With the de-jobbing fixation of the 1990s, exploring the future of work was like going on a blind date, you never knew if it would turn out dismal or dreamy. You can read about it, with hype and hope all at once, but until you show up and plunge into that date with destiny, you won’t know if you’re in with a chance.

My short history of the future of work began 25 years ago. Recognizing an anniversary of sorts, I decided to take a fun ‘time travel flip-through’ of the extensive library of books, articles and conference notes I have amassed to see if and/or how our narrative on this topic may have changed here in 2019.

From the mid-90s and through the early 2000s, I had the privilege of a front-row seat in the career services space, as a consultant in both the Bell Canada career centre and a major career management/transition firm in Toronto. Future of work conversations were central to my individual client work. I had taken the plunge and became a sponge for relevant new insights that emerged in order to help people think their way forward.

Starting with 1994, what writing shaped the screenplay?

No contest, the volume that holds up best today is Job Shift by William Bridges. Like others feverishly writing at that time, though certainly not dreamy, he talked about de-jobbing: “… the job is not a timeless fact of human existence. It is a social artifact.” Yet Bridges offered a practical, proactive stance as evidenced in the book’s part two – “A Career Guide for the 21st Century Worker.”

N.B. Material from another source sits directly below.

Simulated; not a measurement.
{"formula": "SrTcO3", "space_group": "Imma", "property": "orbital make-up of the electronic states", "method": {"name": "r²SCAN, with Löwdin's projections of the states", "program": "our DFT code", "known_error": "In our tests on 61 crystals, our DFT code and VASP agreed within 0.05 eV on a centre and 1 point on a share nine times in ten, but another choice of orbitals often changes a share by 10 to 60% of itself, and typically moves a centre by 0.1 eV, or by 0.3 for an early metal's d and 0.7 for a metal's p."}, "notes": ["Our DFT code projects the states on free atoms' orbitals, made orthogonal by Löwdin's method, and our own script averages over energy, so counts and shares are approximate.", "A shell's centre is the mean energy of the middle 80% of its filled states, over all its element's atoms, and its marks are the means around their 10% and 90% points. Its count includes its share of the bonds, so a formally empty shell has one too.", "What a shell has below the lowest energy that is counted, as in the 2s bands of N, O and F, is left out, so its count can be short.", "Energies are from the valence-band top, and states are counted down to −12 eV. A shell may have gaps between its marks, so its centre is a mean and needn't be a level. Weight in a distant band can pull a mark far out, and the centre too.", "The shares of the highest filled and the lowest empty state are means over any states that are degenerate with them. Those within 0.3 eV can differ, since a flatter band nearby can outweigh that state.", "The rest of the states lies in shells that aren't named, such as most elements' outer s, or in no orbital, as between the atoms. Most metals' empty p shells aren't projected on, so their neighbours' counts and shares take in part of that weight.", "The empty d shell of Sr is projected on for the shares, and not for the counts.", "The d shell of Sr is wide enough to take in part of the neighbours' states, so its weight in the filled states can be too high.", "The remaining notes are on the crystal's structure and ground state.", "r²SCAN can choose the wrong magnetic order, or give one to a crystal that really has none."], "caution": "The crystal's structure or ground state is in some doubt; see the notes after the results.", "values": {"filled_shells": {"Tc 4d": {"electrons_per_atom": 4.8, "centre_eV": -3.9, "lower_mark_eV": -7.0, "upper_mark_eV": -0.4}, "O 2p": {"electrons_per_atom": 5.1, "centre_eV": -4.24, "lower_mark_eV": -6.6, "upper_mark_eV": -1.9}}, "shares_within_0.3_eV_of_the_valence_band_top_percent": {"Tc 4d": 55, "O 2p": 42, "Sr 4d": 2, "the rest": 1}, "shares_within_0.3_eV_of_the_conduction_band_bottom_percent": {"Tc 4d": 79, "O 2p": 12, "Sr 4d": 2, "the rest": 7}, "shares_of_the_highest_filled_state_percent": {"Tc 4d": 53, "O 2p": 44, "Sr 4d": 2, "the rest": 1}, "shares_of_the_lowest_empty_state_percent": {"Tc 4d": 82, "O 2p": 6, "Sr 4d": 1, "the rest": 11}}, "structure": {"cell": {"a": 5.577, "b": 7.88, "c": 5.632}, "sites": [["Sr", "4e", 0, 0.25, 0.497], ["Tc", "4a", 0, 0, 0], ["O", "4e", 0, 0.25, 0.9459], ["O", "8g", 0.25, 0.0284, 0.25]], "relaxed_in": "r²SCAN", "starting_structure": "a calculated one from the Materials Project"}, "ground_state": {"method": "r²SCAN", "program": "our DFT code", "energy_above_hull_meV_per_atom": 0, "magnetic_order": "antiferromagnetic"}, "notes_on_the_results": {"notes": ["The remaining notes are on the crystal's structure and ground state.", "Without a U, the gap in r²SCAN of a compound with moments on an open d shell can be several times too narrow."]}, "run_times": {"this_property": ["Our DFT code, r²SCAN single point with density of states, 2 runs (10 atoms, 6×6×6 k-mesh, 12×12×12 k-mesh for the density of states, spin-polarised): 40 to 45 s each on 16 vCPUs (AMD EPYC).", "Of these, the runs added for the analysis of the shells (methods run: r²SCAN) used 12 vCPU-minutes.", "Of these, the runs added for the analysis of the band edges (methods run: r²SCAN) used 11 vCPU-minutes.", "A calculation may also rest on runs that weren't added for it."]}}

In that same year, in Business Week’s 65th Anniversary Special Report, Rethinking Work, one article aligned with Bridges: “How will the new compact work? …The [career-resilient workforce] strategy acknowledges that job skills, like businesses, are ephemeral and that employees must be continually reinvented.”

If you wanted dismal, in 1995 the tome of the time was The End of Work by Jeremy Rifkin. “If the talent, energy, and resourcefulness of hundreds of millions of men and women are not directed to constructive ends, civilization will probably continue to disintegrate into a state of lawlessness from which there may be no easy return…finding an alternative to formal work in the marketplace is the critical task ahead for every nation on earth.”

Fear not. The premier issue of Fast Company magazine arrived later in 1995 with its aim: “to be the handbook of the business revolution. We will chronicle the changes under way in how companies create and compete, highlight the new practices shaping how work gets done, showcase teams who are inventing the future and reinventing business. Most of all, we will equip the people exploring this uncharted territory with the tools, techniques, models, and mind-sets they need.”

In with a chance, more tense years and “The Brand Called You”

What would we have done without Tom Peters? Though not the only voice, in the 1997 Fast Company piece “The Brand Called You,” Peters set us a path: “…the main chance is becoming a free agent in an economy of free agents…looking to do your best work…chalk up a remarkable track record…establish your own micro equivalent of the Nike swoosh.”

Since then, we have whiplashed through what was called in the 90’s the “new economy,” with handbooks such as The War for Talent (McKinsey), Free Agent Nation (Dan Pink) and The New Deal at Work (Peter Cappelli).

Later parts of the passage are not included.